Checklist for Switching From MS Money to Quicken

by Mark Wong on February 15, 2010 · 3 comments

in Personal Finance

Since I first installed Microsoft Money on my computer, almost a full decade ago, I’ve always had a good sense of my financial net worth. The software provided two essential functions that I could not live without: the ability to download my credit card transactions to my laptop and the ability to update price quotes on my investments.  Now that both of those features are gone, the time to switch to Quicken is both imminent and inevitable.

Below is my personal checklist for switching from Money to Quicken.  Keep in mind that I’ve been using Money for almost ten years now (almost from the day it was first released), so this is definitely a big change for me.

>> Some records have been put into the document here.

Relaxed structures: Si5C2Ge3

In Si5C2Ge3 at 4 GPa, every Si atom was replaced by Sn or Pb. Each began in the structure of Si5C2Ge3, and the atoms and the lattice relaxed at 4 GPa within its symmetry.

Si5C2Ge3 (R3m), at 4 GPa, relaxed in optB86b-vdW (VASP):
{"group": "R3m", "cell": {"a": 3.534, "c": 45.03}, "sites": [["C", "3a", 0, 0, 0.3485], ["C", "3a", 0, 0, 0.5525], ["Ge", "3a", 0, 0, 0.1551], ["Ge", "3a", 0, 0, 0.747], ["Ge", "3a", 0, 0, 0.9512], ["Si", "3a", 0, 0, 0.0037], ["Si", "3a", 0, 0, 0.2078], ["Si", "3a", 0, 0, 0.3906], ["Si", "3a", 0, 0, 0.5947], ["Si", "3a", 0, 0, 0.799]]}

Sn5C2Ge3 (R3m), at 4 GPa, relaxed in r2SCAN (our DFT code):
{"group": "R3m", "cell": {"a": 3.95, "c": 49.5}, "sites": [["C", "3a", 0, 0, 0.3484], ["C", "3a", 0, 0, 0.5518], ["Ge", "3a", 0, 0, 0.1542], ["Ge", "3a", 0, 0, 0.7475], ["Ge", "3a", 0, 0, 0.9508], ["Sn", "3a", 0, 0, 0.0031], ["Sn", "3a", 0, 0, 0.2067], ["Sn", "3a", 0, 0, 0.3924], ["Sn", "3a", 0, 0, 0.5959], ["Sn", "3a", 0, 0, 0.7993]]}

Sn5C2Ge3 (R3m), at 4 GPa, relaxed in PBEsol (our DFT code):
{"group": "R3m", "cell": {"a": 3.919, "c": 49.628}, "sites": [["C", "3a", 0, 0, 0.3482], ["C", "3a", 0, 0, 0.5516], ["Ge", "3a", 0, 0, 0.1546], ["Ge", "3a", 0, 0, 0.7476], ["Ge", "3a", 0, 0, 0.9512], ["Sn", "3a", 0, 0, 0.0034], ["Sn", "3a", 0, 0, 0.2069], ["Sn", "3a", 0, 0, 0.392], ["Sn", "3a", 0, 0, 0.5955], ["Sn", "3a", 0, 0, 0.7991]]}

Sn5C2Ge3 (R3m), at 4 GPa, relaxed in r2SCAN+SOC (our DFT code):
{"group": "R3m", "cell": {"a": 3.949, "c": 49.482}, "sites": [["C", "3a", 0, 0, 0.4482], ["C", "3a", 0, 0, 0.6516], ["Ge", "3a", 0, 0, 0.0492], ["Ge", "3a", 0, 0, 0.2525], ["Ge", "3a", 0, 0, 0.8458], ["Sn", "3a", 0, 0, 0.2007], ["Sn", "3a", 0, 0, 0.4041], ["Sn", "3a", 0, 0, 0.6076], ["Sn", "3a", 0, 0, 0.7933], ["Sn", "3a", 0, 0, 0.9969]]}

Sn5C2Ge3 (R3m), at 4 GPa, relaxed in HSE06 (our DFT code):
{"group": "R3m", "cell": {"a": 3.941, "c": 49.461}, "sites": [["C", "3a", 0, 0, 0.3484], ["C", "3a", 0, 0, 0.5518], ["Ge", "3a", 0, 0, 0.1542], ["Ge", "3a", 0, 0, 0.7474], ["Ge", "3a", 0, 0, 0.9508], ["Sn", "3a", 0, 0, 0.0031], ["Sn", "3a", 0, 0, 0.2067], ["Sn", "3a", 0, 0, 0.3923], ["Sn", "3a", 0, 0, 0.5959], ["Sn", "3a", 0, 0, 0.7993]]}

Pb5C2Ge3 (R3m), at 4 GPa, relaxed in r2SCAN (our DFT code):
{"group": "R3m", "cell": {"a": 4.079, "c": 51.731}, "sites": [["C", "3a", 0, 0, 0.4485], ["C", "3a", 0, 0, 0.6514], ["Ge", "3a", 0, 0, 0.0488], ["Ge", "3a", 0, 0, 0.2522], ["Ge", "3a", 0, 0, 0.8458], ["Pb", "3a", 0, 0, 0.201], ["Pb", "3a", 0, 0, 0.4046], ["Pb", "3a", 0, 0, 0.6076], ["Pb", "3a", 0, 0, 0.7935], ["Pb", "3a", 0, 0, 0.9965]]}

Pb5C2Ge3 (R3m), at 4 GPa, relaxed in PBEsol (our DFT code):
{"group": "R3m", "cell": {"a": 4.041, "c": 51.898}, "sites": [["C", "3a", 0, 0, 0.4485], ["C", "3a", 0, 0, 0.6516], ["Ge", "3a", 0, 0, 0.0485], ["Ge", "3a", 0, 0, 0.252], ["Ge", "3a", 0, 0, 0.8452], ["Pb", "3a", 0, 0, 0.2012], ["Pb", "3a", 0, 0, 0.405], ["Pb", "3a", 0, 0, 0.6082], ["Pb", "3a", 0, 0, 0.7932], ["Pb", "3a", 0, 0, 0.9966]]}

Pb5C2Ge3 (R3m), at 4 GPa, relaxed in optPBE-vdW (VASP):
{"group": "R3m", "cell": {"a": 4.121, "c": 52.836}, "sites": [["C", "3a", 0, 0, 0.3484], ["C", "3a", 0, 0, 0.5515], ["Ge", "3a", 0, 0, 0.1547], ["Ge", "3a", 0, 0, 0.748], ["Ge", "3a", 0, 0, 0.9514], ["Pb", "3a", 0, 0, 0.0034], ["Pb", "3a", 0, 0, 0.2068], ["Pb", "3a", 0, 0, 0.3918], ["Pb", "3a", 0, 0, 0.5951], ["Pb", "3a", 0, 0, 0.7989]]}

Pb5C2Ge3 (R3m), at 4 GPa, relaxed in optB86b-vdW (VASP):
{"group": "R3m", "cell": {"a": 4.086, "c": 52.712}, "sites": [["C", "3a", 0, 0, 0.4486], ["C", "3a", 0, 0, 0.6519], ["Ge", "3a", 0, 0, 0.0484], ["Ge", "3a", 0, 0, 0.2519], ["Ge", "3a", 0, 0, 0.845], ["Pb", "3a", 0, 0, 0.2012], ["Pb", "3a", 0, 0, 0.405], ["Pb", "3a", 0, 0, 0.6084], ["Pb", "3a", 0, 0, 0.793], ["Pb", "3a", 0, 0, 0.9966]]}

Pb5C2Ge3 (R3m), at 4 GPa, relaxed in r2SCAN+SOC (our DFT code):
{"group": "R3m", "cell": {"a": 4.074, "c": 51.548}, "sites": [["C", "3a", 0, 0, 0.4485], ["C", "3a", 0, 0, 0.6515], ["Ge", "3a", 0, 0, 0.0488], ["Ge", "3a", 0, 0, 0.2522], ["Ge", "3a", 0, 0, 0.8458], ["Pb", "3a", 0, 0, 0.2009], ["Pb", "3a", 0, 0, 0.4045], ["Pb", "3a", 0, 0, 0.6076], ["Pb", "3a", 0, 0, 0.7935], ["Pb", "3a", 0, 0, 0.9966]]}

Pb5C2Ge3 (R3m), at 4 GPa, relaxed in HSE06 (our DFT code):
{"group": "R3m", "cell": {"a": 4.068, "c": 51.477}, "sites": [["C", "3a", 0, 0, 0.3486], ["C", "3a", 0, 0, 0.5515], ["Ge", "3a", 0, 0, 0.154], ["Ge", "3a", 0, 0, 0.7478], ["Ge", "3a", 0, 0, 0.9512], ["Pb", "3a", 0, 0, 0.0036], ["Pb", "3a", 0, 0, 0.2064], ["Pb", "3a", 0, 0, 0.3925], ["Pb", "3a", 0, 0, 0.5953], ["Pb", "3a", 0, 0, 0.799]]}

Pb5C2Ge3 (R3m), at 4 GPa, relaxed in HSE12s (our DFT code):
{"group": "R3m", "cell": {"a": 4.064, "c": 51.36}, "sites": [["C", "3a", 0, 0, 0.3486], ["C", "3a", 0, 0, 0.5515], ["Ge", "3a", 0, 0, 0.154], ["Ge", "3a", 0, 0, 0.7478], ["Ge", "3a", 0, 0, 0.9512], ["Pb", "3a", 0, 0, 0.0036], ["Pb", "3a", 0, 0, 0.2064], ["Pb", "3a", 0, 0, 0.3925], ["Pb", "3a", 0, 0, 0.5954], ["Pb", "3a", 0, 0, 0.7991]]}

Pb5C2Ge3 (R3m), at 4 GPa, relaxed in LDA (CP2K):
{"group": "R3m", "cell": {"a": 3.977, "c": 50.128}, "sites": [["C", "3a", 0, 0, 0.4484], ["C", "3a", 0, 0, 0.6513], ["Ge", "3a", 0, 0, 0.049], ["Ge", "3a", 0, 0, 0.2523], ["Ge", "3a", 0, 0, 0.8461], ["Pb", "3a", 0, 0, 0.2008], ["Pb", "3a", 0, 0, 0.4042], ["Pb", "3a", 0, 0, 0.6072], ["Pb", "3a", 0, 0, 0.7939], ["Pb", "3a", 0, 0, 0.9968]]}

Install Quicken Deluxe 2010 – COMPLETE

Bought if from Costco for only $20.  Now I just need to pop it in my disk drive and follow a few on screen prompts to get the ball rolling.

Import MS Money File – COMPLETE

If you read the Intuit boards and the Amazon reviews on Quicken, you’ll notice that many people have had issues with this specific task.  Hopefully I’ll be lucky and not have to deal with any of that.  I’ve been using both the latest version of Money and switching to the latest version of Quicken.

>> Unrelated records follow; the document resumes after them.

Relaxed surfaces of TeCr2O6 (P42/mnm)

Miller indices refer to the conventional cell with roughly a = 4.5 Å, c = 9.0 Å. A slab's termination, or an adsorbate's site, needn't be the most stable one. Unless it was free, the lattice is the bulk crystal's, which may come from another functional.

A (110) slab (16 Cr, 48 O and 8 Te atoms), relaxed in r2SCAN+U:
72
Lattice="6.4499 0 0 0 9.0291 0 0 0 26.5325" pbc="T T F"
O 0 3.02 7.146
O 0 5.981 7.154
O 0 0.128 7.272
Cr 0 1.486 8.321
Te 0 4.506 8.304
O 1.988 4.503 8.333
O 4.462 4.503 8.333
O 1.958 1.589 8.443
O 4.492 1.589 8.443
Cr 0 7.506 8.391
O 1.971 7.488 8.401
O 4.479 7.488 8.401
Te 3.225 9.016 8.427
Cr 3.225 3.027 8.574
Cr 3.225 5.972 8.558
O 0 3.058 9.642
O 0 0.001 9.714
O 0 5.942 9.655
O 3.225 9.027 10.342
O 3.225 5.973 10.446
O 3.225 3.048 10.456
O 1.247 1.473 11.648
O 5.203 1.473 11.648
Cr 0 3.021 11.597
Cr 0 6.001 11.602
O 1.246 7.551 11.642
O 5.204 7.551 11.642
Te 0 9.028 11.619
Cr 3.225 1.475 11.675
O 1.298 4.511 11.668
Te 3.225 4.512 11.726
O 5.152 4.511 11.668
Cr 3.225 7.548 11.671
O 3.225 3.02 12.924
O 3.225 6.006 12.92
O 3.225 9.024 12.957
O 0 3.02 13.608
O 0 6.006 13.612
O 0 9.024 13.576
Te 0 4.512 14.807
Cr 0 1.475 14.857
O 1.978 1.473 14.885
O 4.472 1.473 14.885
Cr 3.225 3.021 14.935
O 1.927 4.511 14.864
O 4.523 4.511 14.864
Cr 3.225 6.001 14.93
Cr 0 7.548 14.862
O 1.979 7.551 14.89
O 4.471 7.551 14.89
Te 3.225 9.028 14.913
O 0 3.048 16.077
O 0 5.973 16.086
O 0 9.027 16.191
O 3.225 0.001 16.819
O 3.225 3.058 16.89
O 3.225 5.942 16.877
Cr 0 3.027 17.959
Cr 0 5.972 17.975
O 1.267 1.589 18.09
O 5.183 1.589 18.09
O 1.254 7.488 18.131
Cr 3.225 7.506 18.141
O 5.196 7.488 18.131
Te 0 9.016 18.106
Cr 3.225 1.486 18.212
O 1.237 4.503 18.2
Te 3.225 4.506 18.228
O 5.213 4.503 18.2
O 3.225 0.128 19.261
O 3.225 3.02 19.386
O 3.225 5.981 19.378

A (100) slab (12 Cr, 36 O and 6 Te atoms), relaxed in r2SCAN+U:
54
Lattice="4.5608 0 0 0 9.0291 0 0 0 27.5046" pbc="T T F"
O 0.771 1.445 7.082
O 0.68 4.514 7.131
O 0.771 7.584 7.082
Cr 0.079 3.042 8.039
Cr 0.079 5.987 8.039
Te 0.107 0 8.085
O 3.6 1.452 8.851
O 3.568 4.515 8.878
O 3.6 7.577 8.851
O 1.364 0 9.485
O 1.377 3.024 9.472
O 1.377 6.005 9.472
Cr 2.317 1.49 10.335
Te 2.3 4.515 10.306
Cr 2.317 7.539 10.335
O 3.248 0 11.225
O 3.2 3.043 11.177
O 3.2 5.986 11.177
O 0.955 4.515 11.704
O 0.923 1.474 11.758
O 0.923 7.555 11.758
Te 0.03 0 12.621
Cr 0.026 3.025 12.605
Cr 0.026 6.004 12.605
O 3.694 1.476 13.48
O 3.661 4.514 13.498
O 3.694 7.553 13.48
O 1.38 0 14.007
O 1.414 3.039 14.024
O 1.414 5.99 14.024
Cr 2.307 1.49 14.9
Te 2.31 4.515 14.883
Cr 2.307 7.539 14.9
O 3.203 3.04 15.746
O 3.203 5.989 15.746
O 3.235 0 15.801
O 0.92 1.472 16.328
O 0.967 4.515 16.279
O 0.92 7.557 16.328
Te 0.02 0 17.199
Cr 0.036 3.024 17.17
Cr 0.036 6.005 17.17
O 3.657 1.491 18.033
O 3.645 4.514 18.02
O 3.657 7.538 18.033
O 1.288 0 18.626
O 1.32 3.062 18.654
O 1.32 5.966 18.654
Te 2.387 4.514 19.42
Cr 2.36 1.472 19.466
Cr 2.359 7.556 19.466
O 2.96 0 20.373
O 3.052 3.069 20.423
O 3.052 5.96 20.422

A (210) slab (24 Cr, 72 O and 12 Te atoms, net moment 2 μB), relaxed in r2SCAN+U with the first 48 atoms held:
108
Lattice="9.0291 0 0 0 10.1982 0 0 0 27.1282" pbc="T T F"
O 0 1.427 11.219
O 3.04 1.412 11.264
O 5.989 1.412 11.264
Te 0 8.159 11.422
Cr 3.025 8.159 11.422
Cr 6.004 8.159 11.422
O 0 4.692 11.625
O 3.04 4.706 11.58
O 5.989 4.706 11.58
O 1.475 9.336 11.815
O 7.554 9.336 11.815
O 4.515 9.381 11.83
Cr 1.49 1.02 12.442
Te 4.515 1.02 12.442
Cr 7.539 1.02 12.442
O 1.475 2.901 13.069
O 4.515 2.857 13.054
O 7.554 2.901 13.069
O 0 7.546 13.259
O 3.04 7.531 13.304
O 5.989 7.531 13.304
Te 0 4.079 13.462
Cr 3.025 4.079 13.462
Cr 6.004 4.079 13.462
O 3.04 0.627 13.62
O 5.989 0.627 13.62
O 0 0.612 13.665
O 1.475 5.257 13.854
O 4.515 5.302 13.869
O 7.554 5.257 13.854
Cr 1.49 7.139 14.482
Te 4.515 7.139 14.482
Cr 7.539 7.139 14.482
O 1.475 9.02 15.109
O 4.515 8.976 15.094
O 7.554 9.02 15.109
O 0 3.467 15.299
O 3.04 3.452 15.343
O 5.989 3.452 15.343
Te 0 0 15.501
Cr 3.025 0 15.501
Cr 6.004 0 15.501
O 0 6.731 15.704
O 3.04 6.746 15.659
O 5.989 6.746 15.659
O 1.475 1.178 15.894
O 4.515 1.223 15.909
O 7.554 1.178 15.894
O 5.983 9.277 7.144
O 3.062 9.383 7.145
O 0.164 9.313 7.313
Te 4.529 9.272 8.326
Cr 7.543 9.215 8.398
Cr 1.537 9.334 8.351
O 4.519 0.903 8.821
O 1.679 0.798 8.946
O 7.406 0.817 8.937
O 3.032 5.529 9.229
O 5.971 5.544 9.227
O 0.137 5.424 9.296
Te 9.005 2.126 9.352
Cr 6.001 2.024 9.493
Cr 3.053 2.059 9.506
O 3.05 8.676 9.488
O 5.959 8.752 9.543
O 0.031 8.755 9.587
O 4.523 3.265 9.682
O 7.443 3.237 9.796
O 1.609 3.25 9.862
Cr 1.479 5.119 10.328
Te 4.511 5.158 10.347
Cr 7.513 5.122 10.39
O 1.484 6.971 11.048
O 7.559 7.002 11.005
O 4.512 6.972 11.066
Te 4.512 3.043 16.528
Cr 1.499 3.071 16.505
Cr 7.521 3.057 16.499
O 1.537 4.919 17.148
O 4.519 4.867 17.215
O 7.462 4.919 17.164
O 0 9.591 17.312
Cr 3.055 6.149 17.45
Cr 6.015 6.151 17.444
O 3.075 9.588 17.366
O 5.99 9.579 17.379
Te 0.009 6.146 17.55
O 5.994 2.647 17.699
O 3.028 2.652 17.703
O 9.026 2.694 17.709
O 1.568 7.313 17.915
O 7.421 7.325 17.895
O 4.53 7.25 18.01
Cr 1.516 9.162 18.574
Te 4.523 9.172 18.651
Cr 7.557 9.172 18.655
O 1.436 0.806 19.307
O 4.514 0.819 19.261
O 7.568 0.813 19.253
Te 0.004 2.103 19.504
Cr 3.049 2.099 19.56
Cr 5.965 2.099 19.554
O 8.907 8.687 19.592
O 3.046 8.764 19.73
O 6.018 8.792 19.744
O 4.511 3.069 20.113
O 7.586 3.126 20.129
O 1.44 3.151 20.111

A (211) slab (24 Cr, 72 O and 12 Te atoms), relaxed in r2SCAN+U:
108
Lattice="10.1156 0 0 4.1126 9.3322 0 0 0 27.1754" pbc="T T F"
O 7.425 2.513 7.09
O 6.161 7.742 7.164
O 6.594 5.196 7.812
O 8.936 6.648 7.762
Cr 7.402 3.672 8.163
Cr 4.574 8.081 8.186
O 11.595 5.326 8.528
Te 7.229 6.902 8.464
O 1.094 0.44 8.59
Te 10.121 2.177 8.589
O 9.183 3.968 8.64
O 12.908 8.343 8.795
O 4.124 4.16 9.13
O 1.732 2.732 9.223
Cr 9.838 5.748 9.25
O 7.815 8.694 9.153
Cr 2.725 0.993 9.414
O 5.49 7.128 9.471
O 6.758 3.062 9.785
Cr 2.333 4.563 9.847
O 4.512 1.593 9.91
O 10.486 7.511 9.867
O 8.021 6.074 10.059
Cr 9.468 9.165 10.065
O 9.485 1.815 10.358
Te 12.226 8.009 10.528
O 7.161 0.39 10.59
Te 4.984 3.379 10.592
O 2.992 6.28 10.579
O 10.717 4.828 10.805
O 2.101 0.636 11.157
Cr 7.738 2.157 11.275
O 5.666 5.068 11.252
Cr 4.775 6.807 11.27
O 3.802 8.539 11.317
O 3.283 3.607 11.441
O 8.823 8.805 11.798
Cr 10.402 0.975 11.939
O 8.395 3.919 11.89
Cr 7.432 5.659 11.886
O 5.95 2.489 12.037
O 6.505 7.399 12.02
O 11.566 7.636 12.362
O 11.017 2.749 12.56
Te 10.121 4.46 12.578
O 9.204 6.154 12.644
Te 7.103 9.113 12.655
O 8.665 1.293 12.779
O 4.12 6.423 13.094
O 3.614 1.513 13.224
Cr 2.688 3.26 13.275
O 11.824 4.988 13.312
Cr 9.844 7.92 13.277
O 1.269 0.12 13.428
O 6.791 5.248 13.746
O 6.352 0.377 13.862
Cr 5.372 2.103 13.906
Cr 12.444 6.778 13.895
O 4.446 3.85 13.958
O 8.053 8.274 14.08
O 9.513 4.072 14.396
Te 5.069 5.584 14.521
O 13.083 8.544 14.528
Te 8.055 0.906 14.595
O 7.159 2.616 14.616
O 10.723 7.063 14.811
O 2.112 2.873 15.141
O 5.668 7.301 15.149
Cr 7.776 4.392 15.234
O 9.777 1.445 15.29
Cr 4.737 9.039 15.29
O 3.349 5.893 15.376
O 4.779 1.75 15.746
O 2.391 0.296 15.931
Cr 10.443 3.208 15.905
O 8.374 6.162 15.852
Cr 7.394 7.89 15.905
O 5.961 4.733 16.018
O 7.449 0.53 16.367
Te 3.067 1.986 16.596
O 11.017 4.977 16.584
Te 10.065 6.686 16.641
O 9.183 8.427 16.588
O 8.693 3.552 16.811
Cr 2.71 5.534 17.115
O 4.135 8.609 17.104
Cr 5.721 0.791 17.329
O 3.553 3.771 17.266
O 11.801 7.188 17.307
O 1.311 2.317 17.405
O 6.679 7.548 17.692
Cr 5.335 4.377 17.762
O 6.326 2.625 17.938
Cr 12.46 8.95 17.914
O 3.955 1.196 18.045
O 4.357 6.006 18.027
O 9.381 6.374 18.375
O 8.968 1.387 18.524
O 6.542 0.051 18.63
Te 8.059 3.175 18.578
O 6.966 4.916 18.584
Te 4.951 7.814 18.717
Cr 7.591 6.608 18.987
Cr 10.765 1.718 19.051
O 1.504 0.161 19.308
O 13.347 8.06 19.406
O 6.011 6.946 20.008
O 10.772 2.818 20.185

Test Credit Card Transaction DownloadCOMPLETE

This by all means should still work with Quicken, and quite frankly, it has to work.  Because if it doesn’t, I’m returning my copy of Quicken to Costco.  I have two credit card accounts that are vital to me: one at Chase and one with American Express.

Rebuild Expense Category HierarchiesCOMPLETE

The Expense Categories in MS Money were always okay to work with, but I’ve always wanted to go in and create my own hierarchy to work with.  I’ll use my switch to Quicken as my excuse to do so.

Rebuild investment purchase quantity amountsCOMPLETE

This is a little embarrassing to admit but, for many of my investment transactions within MS Money, I entered incorrect quantity amounts in the ledger.  The amounts were never off by much, but over time they added up, and I would re-balance these errors by adding an “account adjustment” line.  My goal here is to enter the values accurately and create a more precise indicator of my investment value.

Reclassify Business Expense LinesCOMPLETE

When I worked in consulting, I had an expense account that was linked to a corporate American Express card.  Although I was ultimately responsible for any charges on the card, I didn’t my business expenses to factor into my net worth if I was just going to be reimbursed later on.  To filter this part out of my net worth, I simply created a transfer account in Money and placed all business expenses there.  I also had to create more “account adjustment” entries just to make the charges and reimbursements balance out.  Anyway, I think the adjustments entries will be inevitable, but I’d like them to occur on regular quarterly intervals.  Before, I kind of adjusted the balance whenever I felt like it.

Create Custom ReportsCOMPLETE

I’d like to use Quicken to take a get an even better understanding of my finances than I did before.  Now that I’ve moved out of my parents house, and I’m paying my own insurance / healthcare / bills, my financial schema has become a lot more intricate.  These reports can help drive better behavior on my part:  One idea I had was a fast food report, showing specifically how many times and how much money I spent at restaurants deemed fast food oriented.  The possibilities are endless.